Multistage cyclone heat exchangers are used for example as preheaters in cement calcining installations. In an effort to reduce the overall height of multistage cylone preheaters of the type in question, attempts have been made to further reduce the overall volume of the cyclones. However, this has given rise to serious separation problems in view of the high dust content of the gases in heat exchangers of this type.
In order to achieve an acceptable degree of separation, the externally situated inlet spiral should extend over a peripheral angle of at least 180°. However, this necessitates a considerable overall volume and weight of the cyclone. Added to this is the fact that, where several cyclone stages are arranged one behind the other, the gas flow undergoes a substantially right-angled deflection before entering the cyclone which leads to separation of the dust in the gas and results in a particularly heavy accumulation of dust in the uppermost part of the inlet spiral.
Now, if a cyclone of the type in question is made very small and if only a very short dip pipe, if any, is installed on account of the high working temperatures, practical experience has shown that hardly any separation-assisting vortex is developed in the cyclone. Instead, the vortex breaks up after only about half a revolution and the gas flows through the outlet opening to the next cyclone stage. In the lower two thirds of the overall height of the cyclone, there is no significant separation of dust through vortex formation.
The object of the present invention is to obviate the disadvantages mentioned above by constructing a cyclone of the type described in such a way that the overall volume and weight are considerably reduced for substantially the same pressure loss and degree of separation.
According to the invention, this object is achieved by a combination of the following features:
(a) the inlet communicates with each of several partial spirals lying one above the other and spiraling about a common axis;
(b) each partial spiral has a different length which decreases downwards, the uppermost partial spiral extending over a peripheral angle of at least 180° and the lowermost partial spiral extending over a peripheral angle of at least 90°;
(c) all of the partial spirals terminate within the cyclone housing at a substantially uniform radial distance from the axis of the housing.
The invention makes use of the realization that, on the one hand, a longer separation path and a greater centrifugal force are required in the upper region of the inlet spiral on account of the higher dust content present there (through the deflection of the gas stream in the gas pipe), while on the other hand a reduction in the length of the inlet spiral at its lower end provides for a reduction in the diameter of the cyclone housing in this lower region and hence for a considerable reduction in the overall volume of the cyclone. Thus, the necessary height of the cyclone funnel in particular depends upon the diameter of the cyclone housing at the upper rim of the funnel. This housing diameter is made considerably smaller by the subdivision of the inlet spiral in accordance with the invention and the difference in length between the partial spirals.
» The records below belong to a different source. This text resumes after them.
Machine-learning estimates, not calculations

* TiGe2(010) [Fddd] on K2O(111) [Fm-3m]: ML-r2SCAN+rVV10 (remark: this method failed a lab check: work of separation) interfacial work of separation 0.5 J/m^2
* P4/nmm InBi(001) on F-43m BAs(100): ML-r2SCAN+rVV10 (remark: this method failed a lab check: work of separation) interfacial work of separation 0.9 J/m^2
* Sr2Nb5O9(001) [P4/mmm] on Ba2ZnO3(001) [C2/c]: ML-r2SCAN+rVV10 (remark: this method failed a lab check: work of separation) interfacial work of separation 1.4 J/m^2
* P-3m1 Sc2C(0001) on P4mm BaTiO3(210): ML-r2SCAN+rVV10 (remark: this method failed a lab check: work of separation) interfacial work of separation 2.6 J/m^2
* Ar(100) [Fm-3m] on Hf2N2S(01-11) [P-3m1]: ML-r2SCAN+rVV10 interfacial work of separation 0.2 J/m^2
* W(110)/KCl(110) (rock salt structure): ML-r2SCAN+rVV10 (remark: this method failed a lab check: a work of adhesion's change between two substrates) interfacial work of separation 0.6 J/m^2
* Pm-3m Ni3Ge(110) on C2/m SrBi2O4(100): ML-r2SCAN+rVV10 (remark: this method failed a lab check: work of separation) interfacial work of separation 1.5 J/m^2
* ScSb(100) [Fm-3m] on BaS(100) [Fm-3m]: ML-r2SCAN+rVV10 (remark: this method failed a lab check: work of separation) interfacial work of separation 0.5 J/m^2
* CuCl(100) [F-43m] on SiS2(010) [Ibam]: ML-r2SCAN+rVV10 interfacial work of separation 0.4 J/m^2
* Hf3Si2(110) [P4/mbm] on Nb3B4(101) [Immm]: ML-r2SCAN+rVV10 interfacial work of separation 4.7 J/m^2
* NbGe2(10-10) [P6222] on Ta2N(10-10) [P-31m]: ML-r2SCAN+rVV10 interfacial work of separation 3.7 J/m^2
* P63/mmc PtSb(10-11) on Pm-3m HoRh(110): ML-r2SCAN+rVV10 interfacial work of separation 2.7 J/m^2
* Ru(10-10) [P63/mmc] on TiAl(110) [P4/mmm]: ML-r2SCAN+rVV10 interfacial work of separation 5.1 J/m^2
* Y(0001) on C-ended WC(0001) (tungsten carbide structure): ML-r2SCAN+rVV10 (remark: this method has passed no lab check, and failed one on pairs that react) interfacial work of separation 6.2 J/m^2
* Pm-3m MgAg(100) on I4/mmm Rb2CaH4(001): ML-r2SCAN+rVV10 (remark: this method failed a lab check: work of separation) interfacial work of separation 0.5 J/m^2
* YSi(001) [Cmcm] on Zr3Te(110) [I-4]: ML-r2SCAN+rVV10 interfacial work of separation 3.1 J/m^2
* Ti3AlN(110) [Pm-3m] on Pt(100) [Fm-3m]: ML-r2SCAN+rVV10 interfacial work of separation 6.8 J/m^2
* Ta5N6(0001) [P63/mcm] on PrB6(111) [Pm-3m]: ML-r2SCAN+rVV10 interfacial work of separation 2.2 J/m^2
* Fd-3m LaRu2(110) on P63/mcm Hf5Ge3(10-10): ML-r2SCAN+rVV10 interfacial work of separation 4.9 J/m^2
* P63/mcm Zr5Si3(0001) on P6/mmm TaB2(0001): ML-r2SCAN+rVV10 interfacial work of separation 4.5 J/m^2
* YSi2(11-20) [P6/mmm] on Mo2C(101) [Pbcn]: ML-r2SCAN+rVV10 interfacial work of separation 3.4 J/m^2
* CoSi(100) [P213] on V8N(100) [P42/mnm]: ML-r2SCAN+rVV10 interfacial work of separation 4.9 J/m^2
* Lu(10-11) [P63/mmc] on CoSi2(111) [Fm-3m]: ML-r2SCAN+rVV10 interfacial work of separation 3.9 J/m^2
* W(100) [Pm-3n] on TaSb2(20-1) [C2/m]: ML-r2SCAN+rVV10 interfacial work of separation 3.2 J/m^2
* Li(111) [Im-3m] on YSi2(10-10) [P6/mmm]: ML-r2SCAN+rVV10 interfacial work of separation 2 J/m^2
* BaMoO3(110) [Pm-3m] on YSi2(103) [I41/amd]: ML-r2SCAN+rVV10 interfacial work of separation 1.2 J/m^2
* I41/amd YSi2(001) on Pm-3m CoAl(110): ML-r2SCAN+rVV10 interfacial work of separation 3.3 J/m^2
* CaCd2P2(10-11) [P-3m1] on OsSb2(010) [Pnnm]: ML-r2SCAN+rVV10 interfacial work of separation 0.7 J/m^2
* Ti3Al(10-10) [P63/mmc] on Ru(0001) [P63/mmc]: ML-r2SCAN+rVV10 interfacial work of separation 5.2 J/m^2
* Hf2Ge(112) [I4/mcm] on ErMg(110) [Pm-3m]: ML-r2SCAN+rVV10 interfacial work of separation 2.7 J/m^2
* Zr2Ni(110) [I4/mcm] on Ga2O3(10-11) [R-3c]: ML-r2SCAN+rVV10 (remark: this method failed a lab check: work of separation) interfacial work of separation 4 J/m^2
* Fe(110)/TiO2(001) (brookite structure): ML-r2SCAN+rVV10 (remark: this method failed a lab check: a work of adhesion's change between two substrates) interfacial work of separation 2 J/m^2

Surrogate-model predictions

With ML-r²SCAN+rVV10, we obtain for I4/mmm TaNi2(112) on C2/m TaTe2(20-1) a work of separation of 1.68 J/m².
Calculations on V3B2(100) deposited on Sm2O2Te(103) with ML-r²SCAN+rVV10 (remark: this method failed a lab check: work of separation) yield a work of separation of 2.29 J/m².
With ML-r²SCAN+rVV10, we obtain for Ti(0001) deposited on CaSe(100) (remark: this method failed a lab check: work of separation) a work of separation of 1.25 J/m².
Calculations on TaSi2(10-10) deposited on Hf(0001) with ML-r²SCAN+rVV10 yield a work of separation of 4.22 J/m².
Calculations on Pd(111) deposited on MnP-structured NiGe(111) with ML-r²SCAN+rVV10 (remark: this method has passed no lab check, and failed one on pairs that react) yield a work of separation of 3.8 J/m².
Calculations on AgMg(110) deposited on Co-terminated FeSi-structured CoSi(111) with ML-r²SCAN+rVV10 (remark: this method has passed no lab check, and failed one on pairs that react) yield a work of separation of 2.27 J/m².
Calculations on Fm-3m Al(100) on Fd-3m NdPt2(100) with ML-r²SCAN+rVV10 yield a work of separation of 3.59 J/m².
Calculations on NbGe2(10-11) deposited on Mo5Si3(101) with ML-r²SCAN+rVV10 yield a work of separation of 3.24 J/m².
With ML-r²SCAN+rVV10, we obtain for P6/mmm VB2(10-12) on Pnnm OsP2(101) (remark: this method failed a lab check: work of separation) a work of separation of 3.71 J/m².
With ML-r²SCAN+rVV10, we obtain for HfTe3(001) deposited on CrB(021) a work of separation of 2.15 J/m².
With ML-r²SCAN+rVV10, we obtain for P63/mmc Pt2Si3(0001) on R-3m RbLaS2(10-14) (remark: this method failed a lab check: work of separation) a work of separation of 0.97 J/m².
With ML-r²SCAN+rVV10, we obtain for RhSi(100) deposited on FeRh(100) a work of separation of 3.85 J/m².
With ML-r²SCAN+rVV10, we obtain for CaTi2O4(001) deposited on Mg(10-11) a work of separation of 1.25 J/m².
With ML-r²SCAN+rVV10, we obtain for bcc W(110) deposited on Ti2N(210) a work of separation of 4.48 J/m².
Calculations on Cu(100) deposited on BiOF(001) with ML-r²SCAN+rVV10 (remark: this method failed a lab check: work of separation) yield a work of separation of 0.75 J/m².
Calculations on Pt3Si(10-1) deposited on Bi3Se4(0001) with ML-r²SCAN+rVV10 yield a work of separation of 1.04 J/m².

Estimated by a model fitted to DFT

estimated r2SCAN+rVV10 predicts that the Ta4N5(100)/copper indium telluride (001) interface (remark: this method failed a lab check: work of separation) has a work of separation of 1.66 J/m2.

estimated r2SCAN+rVV10 gives R-3m KHoS2(0001) on R-3m RbDyS2(0001) a work of separation of 1.27 J/m2.

estimated r2SCAN+rVV10 gives the nickel(111)/Ti-terminated pentatitanium trisilicide (0001) interface (remark: this method has passed no lab check, and failed one on pairs that react) a work of separation of 3.79 J/m2.

estimated r2SCAN+rVV10 predicts that the lanthanum copper oxyselenide (102)/gallium arsenide (100) interface has a work of separation of 0.92 J/m2.

estimated r2SCAN+rVV10 gives the K2PtS2(001)/aluminum titanate (011) interface a work of separation of 0.6 J/m2.

estimated r2SCAN+rVV10 gives the palladium silicide (11-21)/pentatungsten trisilicide (110) interface a work of separation of 3.65 J/m2.

estimated r2SCAN+rVV10 predicts that the beryllium(0001)/magnesium titanate (0001) interface (remark: this method failed a lab check: a work of adhesion's change between two substrates) has a work of separation of 0.59 J/m2.

estimated r2SCAN+rVV10 gives the lithium antimonide (111)/neodymium oxide (0001) interface a work of separation of 0.83 J/m2.

estimated r2SCAN+rVV10 predicts that P63/mmc Mo2GaC(0001) on I4/mmm TiAl3(001) has a work of separation of 5.01 J/m2.

estimated r2SCAN+rVV10 predicts that Pm-3m ScRh3(110) on Pnma SrH2(100) (remark: this method failed a lab check: work of separation) has a work of separation of 2.15 J/m2.

estimated r2SCAN+rVV10 predicts that the Sr2Nb5O9(001)/Ti4O5(001) interface has a work of separation of 1.54 J/m2.

estimated r2SCAN+rVV10 predicts that the chromium(110)/corundum-type gallium oxide (11−20) interface (remark: this method failed a lab check: a work of adhesion's change between two substrates) has a work of separation of 2.76 J/m2.

estimated r2SCAN+rVV10 gives the AlB2-type yttrium disilicide (11-20)/Ca3SnO(110) interface (remark: this method failed a lab check: work of separation) a work of separation of 1.02 J/m2.

estimated r2SCAN+rVV10 gives the titanium diselenide (0001)/Ti3O(10-10) interface a work of separation of 2.17 J/m2.

estimated r2SCAN+rVV10 gives the CuAl(11-2)/indium arsenide (110) interface (remark: this method failed a lab check: work of separation) a work of separation of 1.43 J/m2.

estimated r2SCAN+rVV10 predicts that the Sr2Nb5O9(001)/titanium trisulfide (001) interface (remark: this method failed a lab check: work of separation) has a work of separation of 1.15 J/m2.

estimated r2SCAN+rVV10 predicts that the bismuth oxyfluoride (001)/barium selenide (100) interface has a work of separation of 0.45 J/m2.

estimated r2SCAN+rVV10 predicts that Pm-3m LaSn3(110) on I4/mmm In(001) has a work of separation of 1.23 J/m2.

estimated r2SCAN+rVV10 gives the yttrium antimonide (100)/LaGa2(0001) interface a work of separation of 1.41 J/m2.

estimated r2SCAN+rVV10 gives the palladium monogermanide (011)/Ir3Si4(100) interface a work of separation of 3.01 J/m2.

estimated r2SCAN+rVV10 predicts that the nickel subsulfide (10-11)/sodium(110) interface has a work of separation of 1.27 J/m2.

estimated r2SCAN+rVV10 gives Ru(0001) on NiSi2(111) (fluorite structure) (remark: this method has passed no lab check, and failed one on pairs that react) a work of separation of 4.4 J/m2.

estimated r2SCAN+rVV10 gives the thorium(100)/Yb3Si5(10-11) interface a work of separation of 2.46 J/m2.

estimated r2SCAN+rVV10 gives the NbIr3(111)/ZnPtF6(01-12) interface (remark: this method failed a lab check: work of separation) a work of separation of 1.39 J/m2.

estimated r2SCAN+rVV10 predicts that Pm-3m TbHg(100) on Fd-3m MgAl2O4(100) (remark: this method failed a lab check: work of separation) has a work of separation of 2.83 J/m2.

estimated r2SCAN+rVV10 predicts that the BaMoO3(100)/RbHoO2(0001) interface (remark: this method failed a lab check: work of separation) has a work of separation of 0.51 J/m2.

estimated r2SCAN+rVV10 predicts that the Sr2Ru3O10(10-1)/gallium phosphide (100) interface (remark: this method failed a lab check: work of separation) has a work of separation of 2.29 J/m2.

estimated r2SCAN+rVV10 gives F-43m NbFeSb(100) on I4/m Ba2CaWO6(110) a work of separation of 1.87 J/m2.

estimated r2SCAN+rVV10 predicts that P63/mmc Ti2GaN(10-11) on Pa-3 MgSe2(100) (remark: this method failed a lab check: work of separation) has a work of separation of 2.24 J/m2.

estimated r2SCAN+rVV10 predicts that the BaAgSb(11-20)/RbLaS2(10-14) interface has a work of separation of 0.57 J/m2.

estimated r2SCAN+rVV10 gives the rhenium(10-10)/bismuth metasilicate (110) interface (remark: this method failed a lab check: work of separation) a work of separation of 1.97 J/m2.

estimated r2SCAN+rVV10 predicts that P63/mmc Ti2AlC(0001) on P63/mcm Zr5Si3(0001) has a work of separation of 4.07 J/m2.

According to the invention, the inlet preferably opens into at least three partial spirals of preferably equal height. In this connection, experience has shown that the magnitude of the dust deposits on the cresent-shaped bases of the partial spirals depends upon the size of the surface area of those crescent-shaped bases. If the inlet spiral in divided up into several partial spirals, the base areas of the individual partial spirals will be relatively small so that no disturbances can be caused by deposits of dust.
The uppermost partial spiral best extends over a peripheral angle of from 180° to 360° while the lowermost partial spiral extends over a peripheral angle of from 90° to 180° and preferably over a peripheral angle of from 135° to 180°. The partial spirals lying in between are correspondingly graduated in length.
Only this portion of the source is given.